Twitter and Amazon’s massive earnings disappointments Thursday shocked Wall Street and bashed the tech indexes that have been hitting incredible all-time-highs over the last month.

Twitter reported that despite shares spiking up 40 percent since mid-April, powered by the expectation that the effectiveness of the platform was rising due to tweets by President Donald Trump and other high-visibility celebrities, the number of monthly average users (MAU) was flat, at 328 million.

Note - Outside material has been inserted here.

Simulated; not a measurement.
{"formula": "RbLiHfS3", "space_group": "Cmcm", "property": "lattice thermal conductivity", "of": {"temperature_K": 600}, "method": {"name": "the phonons' Boltzmann equation with three-phonon, four-phonon and isotope scattering, and wave-like tunnelling between branches, on forces from r²SCAN", "program": "The DFT code, phono3py 4.13 and FourPhonon 1.3, with our own scripts for the force constants", "known_error": "In our test of r²SCAN near 300 K on 7 crystals with such strongly damped phonons, it was typically a factor of 1.4 from the measured value, and mostly too low."}, "notes": ["The crystal is taken as perfectly ordered, and any mixing of its elements on one kind of site, as in a solid solution, would usually lower the conductivity, and greatly if their masses differ widely.", "The conductivity is a mean over directions, for the perfect lattice as it is at 0 K, whether or not that survives to this temperature.", "The force constants were fitted to the forces in 118 randomly displaced supercells, with Born charges found by perturbation theory with r²SCAN.", "The strongest bonds set the cubic forces' share, which says little of a loosely held atom.", "The carriers' medians are weighted by the heat that each mode carries, and that of the free path needn't be the product of the other two. These medians follow whichever modes still carry the heat, so more scattering can raise them.", "The carriers' speed along a direction is only its part that way, and the figures that name no direction are of the mean.", "Branches are counted from the lowest at each wavevector.", "The phonons' mesh has 750 wavevectors, and a listed mode's share of the heat is that of all its equivalent wavevectors together. The modes nearest Γ also stand for the longer waves that the mesh misses, so their shares, and those of the lowest frequencies, depend on the mesh. The four-phonon rates are sampled at random, so the lifetime and share of a mode that is scattered mostly that way can be far off.", "Tunnelling between branches is in the conductivity, and is left out of the shares of the heat and of the medians.", "An element's sites are numbered in the order in which the structure lists them.", "Wavevectors q are in the reciprocal axes of the conventional cell. After ≡ comes the shortest equivalent one.", "The values leave out spin–orbit coupling.", "The remaining notes are on the crystal's structure and ground state.", "The gap in r²SCAN is typically 20 to 30% too narrow, by our tests."], "caution": "Some of these results are doubtful; see the notes after them.", "values": {"conductivity_W_per_m_K": 1.3, "conductivity_by_axis_W_per_m_K": {"a": 1.8, "b": 0.51, "c": 1.6}, "isotopically_pure_conductivity_W_per_m_K": 1.3, "conductivity_in_100_nm_grains_W_per_m_K": 1.1, "conductivity_by_axis_within_one_100_nm_grain_W_per_m_K": {"a": 1.6, "b": 0.41, "c": 1.4}, "frequency_below_which_heat_is_carried_in_100_nm_grains_cm-1": {"50%": 54, "90%": 189}, "percent_of_heat_by_the_lowest_three_branches_in_100_nm_grains": 52, "lattice_thermal_diffusivity_mm2_per_s": 0.76, "isochoric_heat_capacity_MJ_per_m3_K": 1.76, "heat_carriers": {"median_free_path_nm": 9.1, "median_speed_km_per_s": 2.2, "median_lifetime_ps": 4.8, "percent_of_heat_capacity_that_carries_half_the_heat": 1.4}, "heat_carriers_along_the_best_direction": {"median_speed_km_per_s": 2.0, "median_lifetime_ps": 3.7, "percent_of_heat_capacity_that_carries_half_the_heat": 1.2}, "heat_carriers_along_the_worst_direction": {"median_speed_km_per_s": 1.6, "median_lifetime_ps": 11, "percent_of_heat_capacity_that_carries_half_the_heat": 0.15}, "frequency_below_which_heat_is_carried_cm-1": {"50%": 44, "90%": 175}, "percent_of_heat_by_frequency_cm-1": {"0 to 25": 13, "25 to 50": 43, "50 to 75": 12, "75 to 100": 9, "100 to 125": 6, "125 to 150": 3, "150 to 175": 4, "175 to 200": 3, "200 to 225": 2, "over 225": 5}, "percent_of_heat_by_branch": {"1": 13, "2": 20, "3": 27, "4": 3, "5": 2, "6": 1, "7 to 36": 33}, "modes_that_carry_the_most_heat": [{"branch": 3, "at": "q = (1/15, 0, 0)", "equivalent_wavevectors": 2, "frequency_cm-1": 28, "speed_km_per_s": 4.7, "lifetime_ps": 26, "percent_of_heat": 3.9}, {"branch": 3, "at": "q = (1/15, 1/5, 1/5)", "equivalent_wavevectors": 8, "frequency_cm-1": 44, "speed_km_per_s": 4.1, "lifetime_ps": 8.1, "percent_of_heat": 3.0}, {"branch": 2, "at": "q = (0, 0, 1/5)", "equivalent_wavevectors": 2, "frequency_cm-1": 19, "speed_km_per_s": 2.8, "lifetime_ps": 44, "percent_of_heat": 2.8}, {"branch": 3, "at": "q = (1/15, 1/5, 0)", "equivalent_wavevectors": 4, "frequency_cm-1": 31, "speed_km_per_s": 4.4, "lifetime_ps": 12, "percent_of_heat": 2.7}, {"branch": 3, "at": "q = (1/15, 0, 1/5)", "equivalent_wavevectors": 4, "frequency_cm-1": 43, "speed_km_per_s": 4.2, "lifetime_ps": 11, "percent_of_heat": 2.5}, {"branch": 2, "at": "q = (1/15, 0, 0)", "equivalent_wavevectors": 2, "frequency_cm-1": 17, "speed_km_per_s": 2.8, "lifetime_ps": 42, "percent_of_heat": 2.3}, {"branch": 3, "at": "q = (0, 1/5, 0)", "equivalent_wavevectors": 2, "frequency_cm-1": 15, "speed_km_per_s": 3.1, "lifetime_ps": 43, "percent_of_heat": 2.1}, {"branch": 3, "at": "q = (0, 1/5, 1/5)", "equivalent_wavevectors": 4, "frequency_cm-1": 37, "speed_km_per_s": 4.5, "lifetime_ps": 7.5, "percent_of_heat": 2.0}], "heat_capacity_weighted_anharmonic_linewidth_percent_of_frequency": 7.0, "cubic_forces_at_classical_thermal_displacements_percent_of_harmonic": 29, "four_phonon_percent_of_heat_carrying_phonons_scattering": 18, "tunnelling_percent_of_conductivity": 16}, "structure": {"cell": {"a": 3.789, "b": 14.504, "c": 9.967}, "sites": [["Rb", "4c", 0, 0.2624, 0.25], ["Li", "4c", 0, 0.5432, 0.25], ["Hf", "4a", 0, 0, 0], ["S", "4c", 0, 0.9517, 0.25], ["S", "8f", 0, 0.3837, 0.5433]], "relaxed_in": "r²SCAN", "starting_structure": "a calculated one, made by putting other elements into a structure from the Materials Project or the Crystallography Open Database and relaxing it with the learned potential PET-OMat"}, "ground_state": {"method": "r²SCAN", "program": "dft", "energy_above_hull_meV_per_atom": 6, "magnetic_order": "none"}, "notes_on_the_results": {"notes": ["The conductivity would be 22% higher without four-phonon scattering, and 3% lower in the relaxation-time approximation.", "Our own correction for the longest sound waves, which phono3py's mesh samples poorly, gives 10% of the conductivity.", "The grains' walls are taken to scatter every phonon. The conductivity in grains includes 0.21 W/(m K) of tunnelling, which was calculated again with the walls' scattering added to the modes' widths. The values by axis within one grain include tunnelling.", "Tunnelling isn't calculated again for the mean values without four-phonon scattering and with one isotope of each element, but is held at 0.21 W/(m K).", "By the fitted force constants, the lowest optical mode at Γ is 52 cm⁻¹, with 63% of its kinetic energy on Hf, 25% on Rb and 12% on S (12% on S2); and the lowest mode of the waves that double the cell, at the zone-boundary point q = (1, 0, 0) ≡ (0, 1, 0), is 29 cm⁻¹, moving the atoms mostly along c, with 76% of its kinetic energy on Hf and 19% on S (11% on S2). Under 40 cm⁻¹ the fit can be off by tens of cm⁻¹, and can hide a weak instability. A mode can be low because its atoms are heavy, so these shares needn't show which atom is held most loosely.", "At 600 K its phonons are strongly damped. Heat then also shifts their frequencies, which is left out, and can change the value by a third or more.", "A separate calculation of its harmonic spectrum, by frozen waves, found no imaginary mode at its own wavevectors."]}, "run_times": {"this_property": ["Drawing of randomly displaced supercells: 1 s on 4 vCPUs (AMD EPYC).", "r²SCAN single point, 106 runs: from 9 s (36 atoms, 10 k-points) to 47 s (60 atoms, 18 k-points) on 16 vCPUs (Intel Xeon), summing to 34 min.", "r²SCAN single point, 16 runs (36 atoms, 2×2×2 k-mesh): 17 to 34 s each on 4 vCPUs (Intel Xeon), summing to 6.5 min.", "r²SCAN DFPT permittivity and Born charges with their ground state (12 atoms, 81 k-points, 375-point k-mesh for the density and further k-points of its own for the field's response): 89 s on 16 vCPUs (Intel Xeon).", "phono3py and FourPhonon, phonon Boltzmann transport with three-phonon scattering and randomly sampled four-phonon processes, after a fit of force constants to given forces (12 atoms, 750 three-phonon q-points): 4.4 min on 16 vCPUs (AMD EPYC).", "Together these used 11 vCPU-hours."]}}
[1.544, 6.205, -4.746], [-6.152, 3.552, -2.832], [3.076, 3.552, -2.832], [-3.076, 3.552, -2.832], [-1.538, 6.215, -2.832], [-1.538, 0.888, -2.832], [0.0, 3.552, -2.832], [1.538, 6.215, -2.832], [-4.614, 2.664, -2.209], [-3.076, 5.327, -2.209], [-1.538, 2.664, -2.209], [0.0, 5.327, -2.209], [0.0, 0.0, -2.209], [1.538, 2.664, -2.209], [3.076, 5.327, -2.209], [-4.614, 2.664, -0.315], [-3.076, 5.327, -0.315], [-1.538, 2.664, -0.315], [0.0, 5.327, -0.315], [0.0, 0.0, -0.315], [1.538, 2.664, -0.315], [3.076, 5.327, -0.315], [-6.152, 3.552, 0.315], [3.076, 3.552, 0.315], [-3.076, 3.552, 0.315], [-1.538, 6.215, 0.315], [-1.538, 0.888, 0.315], [0.0, 3.552, 0.315], [1.538, 6.215, 0.315], [-6.152, 3.552, 2.203], [3.076, 3.552, 2.203], [-3.076, 3.552, 2.203], [-1.538, 6.215, 2.203], [-1.538, 0.888, 2.203], [0.0, 3.552, 2.203], [1.538, 6.215, 2.203], [0.0, 1.776, 2.826], [1.538, 4.44, 2.826], [-4.614, 4.44, 2.826], [4.614, 4.44, 2.826], [-3.076, 1.776, 2.826], [-1.538, 4.44, 2.826], [0.0, 7.103, 2.826], [0.01, 1.777, 4.702], [1.546, 4.441, 4.708], [-4.608, 4.438, 4.715], [4.626, 4.433, 4.723], [-3.084, 1.783, 4.72], [-1.554, 4.443, 4.736], [-0.016, 7.091, 4.734], [-6.138, 3.545, 5.342], [3.09, 3.55, 5.345], [-3.094, 3.55, 5.394], [-1.552, 6.202, 5.44], [-1.531, 0.893, 5.313], [0.001, 3.56, 5.308], [1.528, 6.214, 5.351], [-0.001, 3.566, 7.162], [-1.518, 0.915, 7.167], [-6.109, 3.546, 7.219], [3.096, 3.548, 7.225], [1.515, 6.206, 7.229], [-3.109, 3.533, 7.315], [-1.557, 6.19, 7.406], [1.542, 2.688, 7.756], [3.102, 5.346, 7.759], [-1.525, 2.678, 7.784], [0.022, 0.049, 7.82], [0.022, 5.283, 7.927], [-4.633, 2.607, 7.966], [-3.154, 5.288, 8.029], [3.068, 5.515, 9.576], [1.349, 2.858, 9.587], [0.172, 0.52, 9.623], [-1.19, 2.675, 9.624], [0.207, 5.044, 9.877], [-4.777, 2.196, 9.965], [-3.638, 4.987, 9.999], [4.784, 4.985, 10.769], [-3.709, 3.353, 11.341], [-0.778, 6.861,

Twitter’s stock plunged by 14 percent as Wall Street traders ran for the exits. The Seeking Alpha blog reported that Twitter’s revenues were down by 4.6 percent for the year, and earnings-per-share tanked by 38 percent. Twitter’s quarterly revenue per MAU was $1.75, about 60 percent less than Facebook’s $4.55 per MAU.

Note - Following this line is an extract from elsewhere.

by over 0.2 eV or only one search found the ion.", "check_in_a_second_code": "Psi4 1.11 repeated ωB97M-V's single points for 56 small molecules drawn at random, from its own first guess and with no search for the electronic state. Of 99 adiabatic ionisation energies and affinities, 88 agree within 0.02 eV (about 0.2% of an ionisation energy, or 1% of an affinity), and 9 differ by over 0.1 eV. In 8 of those Psi4's total energies are the higher, as they would be if it stopped in a higher state. The median difference is 0.3 meV. ", "doubts": ["Some of these results are doubtful; see the notes after them."], "ionisation": {"vertical_ionisation_energy": {"eV": {"ωB97M-V": 7.47, "PBE0-D3(BJ)": 7.42, "r²SCAN-D4": 7.31, "B2GP-PLYP-D3(BJ)": 7.24, "CCSD(T)": 7.38}, "agreement": "They agree on its sign, and span 0.23 eV (3% of ωB97M-V's).", "of_which_eV": {"spin–orbit": 0.0}}, "adiabatic_ionisation_energy": {"eV": {"ωB97M-V": 7.16, "PBE0-D3(BJ)": 7.09, "r²SCAN-D4": 7.0, "B2GP-PLYP-D3(BJ)": 6.96, "CCSD(T)": 7.09}, "agreement": "They agree on its sign, and span 0.20 eV (3% of ωB97M-V's).", "of_which_eV": {"zero-point": 0.04, "spin–orbit": 0.0}}, "the_ion's_relaxation_from_the_neutral's_structure_in_ωB97M-V_eV": -0.35, "the_orbital_that_is_emptied_in_ωB97M-V": {"percent_on": {"Nb 4d": 61, "Nb 5s": 25, "O 2p": 9, "beyond the free atoms' filled and partly filled shells": 5}, "rms_radius_Å": 1.5, "without_that_electron_it_is_a": "singlet"}}, "attachment": {"vertical_electron_affinity": {"eV": {"ωB97M-V": 0.7, "PBE0-D3(BJ)": 0.59, "r²SCAN-D4": 0.53, "B2GP-PLYP-D3(BJ)": 0.67, "CCSD(T)": 0.77}, "agreement": "They agree on its sign, and span 0.24 eV (34% of ωB97M-V's).", "of_which_eV": {"spin–orbit": 0.0}}, "adiabatic_electron_affinity": {"eV": {"ωB97M-V": 0.88, "PBE0-D3(BJ)": 0.73, "r²SCAN-D4": 0.68, "B2GP-PLYP-D3(BJ)": 0.82, "CCSD(T)": 0.94}, "agreement": "They agree on its sign, and span 0.26 eV (30% of ωB97M-V's).", "of_which_eV": {"zero-point": 0.05, "spin–orbit": 0.0}}, "anion's_vertical_detachment_energy": {"eV": {"ωB97M-V": 0.95, "PBE0-D3(BJ)": 0.8, "r²SCAN-D4": 0.72, "B2GP-PLYP-D3(BJ)": 0.87, "CCSD(T)": 0.98}, "agreement": "They agree on its sign, and span 0.26 eV (27% of ωB97M-V's).", "of_which_eV": {"spin–orbit": 0.0}}, "the_ion's_relaxation_from_the_neutral's_structure_in_ωB97M-V_eV": -0.12, "the_extra_electron's_orbital_in_the_relaxed_anion_in_ωB97M-V": {"percent_on": {"Nb 4d": 57, "Nb 5s": 37}, "rms_radius_Å": 1.9, "without_that_electron_it_is_a": "doublet"}}, "breaking": {"a_threshold_is": "The least energy that an electron has to bring, for two parts at rest in their lowest forms. An ion can appear later than that, since no barrier or rate of breaking is calculated, and attachment happens only at the molecule's resonances, which aren't calculated either. A negative threshold means that the step gives out energy. To break a bond into neutrals or an ion pair, an electron usually has to excite the molecule first, which can take several eV more than the energy given. Only the breaks that are listed were calculated, and another, such as one within a ligand or the loss of H2 or HX, may need less.", "breaks": [{"parts": [{"species": "Nb(OMe)2", "name": "dimethoxoniobium", "spins": {"Nb(OMe)2": "quartet", "Nb(OMe)2⁺": "triplet", "Nb(OMe)2⁻": "triplet"}, "in_ωB97M-V_eV": {"adiabatic ionisation energy": 6.58, "adiabatic electron affinity": 0.57}}, {"species": "O", "name": "oxygen atom", "spins": {"O": "triplet", "O⁺": "quartet", "O⁻": "doublet"}, "in_ωB97M-V_eV": {"adiabatic ionisation energy": 13.79, "adiabatic electron affinity": 1.47}}], "thresholds": [{"bond dissociation energy at 0 K": "NbO(OMe)2 → Nb(OMe)2 + O", "eV": {"ωB97M-V": 7.13, "PBE0-D3(BJ)": 6.97, "r²SCAN-D4": 7.3, "B2GP-PLYP-D3(BJ)": 7.35, "CCSD(T)": 7.3}, "agreement": "They agree on its sign, and span 0.38 eV (5% of ωB97M-V's).", "of_which_eV": {"zero-point": -0.09, "spin–orbit": 0.0}}, {"dissociative ionisation": "e⁻ + NbO(OMe)2 → Nb(OMe)2⁺ + O + 2 e⁻", "eV": {"ωB97M-V": 13.71, "PBE0-D3(BJ)": 13.73, "r²SCAN-D4": 14.27, "B2GP-PLYP-D3(BJ)": 14.02, "CCSD(T)": 14.1}, "agreement": "They agree on its sign, and span 0.56 eV (4% of ωB97M-V's).", "of_which_eV": {"zero-point": -0.06, "spin–orbit": 0.0}, "dissociation_energy_of_NbO(OMe)2⁺_into_these_in_ωB97M-V_eV": 6.55}, {"dissociative ionisation": "e⁻ + NbO(OMe)2 → Nb(OMe)2 + O⁺ + 2 e⁻", "eV": {"ωB97M-V": 20.92, "PBE0-D3(BJ)": 20.8, "r²SCAN-D4": 20.99, "B2GP-PLYP-D3(BJ)": 21.0, "CCSD(T)": 20.8}, "agreement": "They agree on its sign, and span 0.20 eV (1% of ωB97M-V's).", "of_which_eV": {"zero-point": -0.09, "spin–orbit": 0.0}, "dissociation_energy_of_NbO(OMe)2⁺_into_these_in_ωB97M-V_eV": 13.76}, {"dissociative attachment": "e⁻ + NbO(OMe)2 → Nb(OMe)2⁻ + O", "eV": {"ωB97M-V": 6.56, "PBE0-D3(BJ)": 6.66, "r²SCAN-D4": 7.05, "B2GP-PLYP-D3(BJ)": 6.95, "CCSD(T)": 6.76}, "agreement": "They agree on its sign, and span 0.49 eV (7% of ωB97M-V's).", "of_which_eV": {"zero-point": -0.12, "spin–orbit": 0.0}, "dissociation_energy_of_NbO(OMe)2⁻_into_these_in_ωB97M-V_eV": 7.44}, {"dissociative attachment": "e⁻ + NbO(OMe)2 → Nb(OMe)2 + O⁻", "eV": {"ωB97M-V": 5.66, "PBE0-D3(BJ)": 5.6, "r²SCAN-D4": 5.81, "B2GP-PLYP-D3(BJ)": 5.98, "CCSD(T)": 5.91}, "agreement": "They agree on its sign, and span 0.38 eV (7% of ωB97M-V's).", "of_which_eV": {"zero-point": -0.09, "spin–orbit": 0.0}, "dissociation_energy_of_NbO(OMe)2⁻_into_these_in_ωB97M-V_eV": 6.54}, {"ion pair": "e⁻ + NbO(OMe)2 → Nb(OMe)2⁺ + O⁻ + e⁻", "eV": {"ωB97M-V": 12.24, "PBE0-D3(BJ)": 12.36, "r²SCAN-D4": 12.78, "B2GP-PLYP-D3(BJ)": 12.64, "CCSD(T)": 12.71}, "agreement": "They agree on its sign, and span 0.54 eV (4% of ωB97M-V's).", "of_which_eV": {"zero-point": -0.06, "spin–orbit": 0.0}}]}, {"parts": [{"species": "NbO(OMe)", "name": "methoxooxoniobium", "spins": {"NbO(OMe)": "triplet", "NbO(OMe)⁺": "doublet", "NbO(OMe)⁻": "quartet"}, "in_ωB97M-V_eV": {"adiabatic ionisation energy": 6.97, "adiabatic electron affinity": 1.05}}, {"species": "OCH3", "name": "methoxy radical", "spins": {"OCH3": "doublet", "OCH3⁺": "singlet", "OCH3⁻": "singlet"}, "in_ωB97M-V_eV": {"adiabatic ionisation energy, to OCH3⁺ (rearranged)": 7.17, "adiabatic electron affinity": 1.46}, "notes": ["OCH3⁺ has 1 stretched or broken C–H bond (1.89 Å) and 1 new O–H contact at a bonding distance (0.98 Å).", "In the search's def2-SVP, the lowest form with the neutral's bonds is a triplet 3.5 eV higher, which may not be a minimum."]}], "thresholds": [{"bond dissociation energy at 0 K": "NbO(OMe)2 → NbO(OMe) + OCH3", "eV": {"ωB97M-V": 4.85, "PBE0-D3(BJ)": 4.69, "r²SCAN-D4": 4.72, "B2GP-PLYP-D3(BJ)": 4.99, "CCSD(T)": 5.03}, "agreement": "They agree on its sign, and span 0.34 eV (7% of ωB97M-V's).", "of_which_eV": {"zero-point": -0.15, "spin–orbit": -0.01}}, {"dissociative ionisation": "e⁻ + NbO(OMe)2 → NbO(OMe)⁺ + OCH3 + 2 e⁻", "eV": {"ωB97M-V": 11.82, "PBE0-D3(BJ)": 11.68, "r²SCAN-D4": 11.65, "B2GP-PLYP-D3(BJ)": 11.81, "CCSD(T)": 11.91}, "agreement": "They agree on its sign, and span 0.26 eV (2% of ωB97M-V's).", "of_which_eV": {"zero-point": -0.13, "spin–orbit": 0.0}, "dissociation_energy_of_NbO(OMe)2⁺_into_these_in_ωB97M-V_eV": 4.66}, {"dissociative ionisation": "e⁻ + NbO(OMe)2 → NbO(OMe) + OCH3⁺ (rearranged) + 2 e⁻", "eV": {"ωB97M-V": 12.02, "PBE0-D3(BJ)": 12.06, "r²SCAN-D4": 12.16, "B2GP-PLYP-D3(BJ)": 12.16, "CCSD(T)": 12.18}, "agreement": "They agree on its sign, and span 0.16 eV (1% of ωB97M-V's).", "of_which_eV": {"zero-point": -0.03, "spin–orbit": -0.01}, "dissociation_energy_of_NbO(OMe)2⁺_into_these_in_ωB97M-V_eV": 4.86}, {"dissociative attachment": "e⁻ + NbO(OMe)2 → NbO(OMe)⁻ + OCH3", "eV": {"ωB97M-V": 3.79, "PBE0-D3(BJ)": 3.61, "r²SCAN-D4": 3.68, "B2GP-PLYP-D3(BJ)": 4.04, "CCSD(T)": 3.95}, "agreement": "They agree on its sign, and span 0.43 eV (11% of ωB97M-V's).", "of_which_eV": {"zero-point": -0.19, "spin–orbit": 0.0}, "dissociation_energy_of_NbO(OMe)2⁻_into_these_in_ωB97M-V_eV": 4.67}, {"dissociative attachment": "e⁻ + NbO(OMe)2 → NbO(OMe) + OCH3⁻", "eV": {"ωB97M-V": 3.38, "PBE0-D3(BJ)": 3.32, "r²SCAN-D4": 3.33, "B2GP-PLYP-D3(BJ)": 3.49, "CCSD(T)": 3.49}, "agreement": "They agree on its sign, and span 0.17 eV (5% of ωB97M-V's).", "of_which_eV": {"zero-point": -0.18, "spin–orbit": -0.01}, "dissociation_energy_of_NbO(OMe)2⁻_into_these_in_ωB97M-V_eV": 4.26}, {"ion pair": "e⁻ + NbO(OMe)2 → NbO(OMe)⁺ + OCH3⁻ + e⁻", "eV": {"ωB97M-V": 10.35, "PBE0-D3(BJ)": 10.31, "r²SCAN-D4": 10.27, "B2GP-PLYP-D3(BJ)": 10.31, "CCSD(T)": 10.37}, "agreement": "They agree on its sign, and span 0.10 eV (1% of ωB97M-V's).", "of_which_eV": {"zero-point": -0.16, "spin–orbit": 0.0}}]}], "notes": ["In ωB97M-V the lowest dissociative ionisation here is e⁻ + NbO(OMe)2 → NbO(OMe)⁺ + OCH3 + 2 e⁻, at 11.82 eV. It's the lowest in the other methods too.", "In ωB97M-V the lowest dissociative attachment here is e⁻ + NbO(OMe)2 → NbO(OMe) + OCH3⁻, at 3.38 eV. It's the lowest in the other methods too."]}, "structures": [{"species": "NbO(OMe)2", "spin": "doublet", "⟨S²⟩_in_ωB97M-V": 0.75, "in_ωB97X-D3(BJ)": {"parts": [{"part": "Nb", "count": 1, "Hirshfeld_charge_e": 0.84, "Hirshfeld_spin": 0.96}, {"part": "O", "count": 1, "distances_Å": {"Nb–O": 1.702}, "Hirshfeld_charge_e": -0.45, "Hirshfeld_spin": 0.01}, {"part": "OMe", "count": 2, "distances_Å": {"Nb–O":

The tech stocks were up by about 2 percent in July 27 pre-opening trading, led by Amazon. But the Twitter bloodbath caused tech shares to end the day down about 1 percent. Mighty Amazon hit an all-time-highat about noon in New York trading, up a stunning 15 percent for the month of July.

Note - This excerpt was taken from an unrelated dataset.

so it's only loosely called whole. Its binding, and the barriers that count from it, are those of a molecule that has already opened or partly come apart. The program warned of the electronic state or energy of the bound molecule (unconfirmed nonmagnetic state).", "r²SCAN+rVV10": -3.11, "rev-vdW-DF2": -2.58, "optB88-vdW": -2.28}, {"member": "RuCpEt(CO)₂ [dicarbonyl(cyclopentadienyl)(ethyl)ruthenium]", "note": "On Pt(111): The program warned of the electronic state or energy of the bound molecule (unconfirmed nonmagnetic state). On SiO₂: D3's coefficients for Ru switch near these structures, by a step of about 0.08 eV for each such atom, so HSE06-D3(BJ)'s values are less sure.", "r²SCAN+rVV10": -1.62, "rev-vdW-DF2": -1.17, "optB88-vdW": -0.86}, {"member": "RuCp₂ [bis(cyclopentadienyl)ruthenium]", "note": "On Pt(111): The bound molecule comes within 2.8 Å of its periodic image, so its energy includes that contact. The bound molecule has a bond far longer than in the gas (Ru–C, by 109%), so it's only loosely called whole. Its binding, and the barriers that count from it, are those of a molecule that has already opened or partly come apart. The program warned of the electronic state or energy of the bound molecule (unconfirmed nonmagnetic state).", "r²SCAN+rVV10": -1.25, "rev-vdW-DF2": -0.89, "optB88-vdW": -0.66}, {"member": "RuO₄ [ruthenium tetroxide]", "note": "On Pt(111): The single point of the bound molecule has a force of 0.14 eV/Å, where the run that made its structure had 0.01. That run had no spin, and the single point has moments.", "r²SCAN+rVV10": -1.72, "rev-vdW-DF2": -1.27, "optB88-vdW": -1.11}], "agreement": {"margin": 0.05, "all methods": {"on_each_member's_sign": {"agree": 24, "disagree": 1}, "on_each_pair's_order": {"agree": 275, "disagree": 4, "too_close_to_tell": 21}}, "rev-vdW-DF2 against r²SCAN+rVV10": {"on_each_member's_sign": {"agree": 24, "disagree": 0, "too_close_to_tell": 1}, "on_each_pair's_order": {"agree": 279, "disagree": 3, "too_close_to_tell": 18}, "mean_difference": 0.493, "mean_absolute_difference_as_percent_of_the_mean_size": 26.2, "mean_absolute_difference_in_changes_between_members_as_percent_of_their_mean_size": 17.8}, "optB88-vdW against r²SCAN+rVV10": {"on_each_member's_sign": {"agree": 24, "disagree": 1}, "on_each_pair's_order": {"agree": 278, "disagree": 4, "too_close_to_tell": 18}, "mean_difference": 0.762, "mean_absolute_difference_as_percent_of_the_mean_size": 40.4, "mean_absolute_difference_in_changes_between_members_as_percent_of_their_mean_size": 23.5}}}]}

But after the 4 p.m. close of regular stock trading, Amazon reported earnings of just $628 million, down 40 percent from the analysts’ consensus estimate of $1.08 billion, according to Yahoo Finance.

Amazons’ sales growth was slightly ahead of estimates, with North American sales growth spiking up 27 percent and international sales up by 17 percent. The big revenue growth came from Amazon’s AWS (Amazon Web Services), which hold a 50 percent market share in cloud computing and saw revenues up 42 percent for the year to $4.1 billion.

But as Breitbart News warned on July 16, competing Microsoft CEO Satya Nadella has positioned Azure cloud computing services to capture over 66 percent of the cloud hosting services for corporations with over 500 employees. Although the Azure unit only holds a 19 percent share of all cloud computing hosting, Azure can run smoothly on Windows, Android, IOS, or Linux.

Microsoft analysts commented that the only way that Amazon can keep its inferior cloud hosting service revenues from stalling has been to offer bigger and bigger discounts. They blame Amazon’s earnings crash to AWS trying to buy market share.

U.S. stock investors have been enjoying the second-longest bull market in history, with the Dow Jones Industrial Average up 373 percent since its March 6, 2009 low. But the NASDAQ 100 Index of the largest tech stocks is up an incredible 600 percent over the same period. Wall Street old-timers have a saying that when stock prices are at incredibly high prices, investors often get a nose-bleed.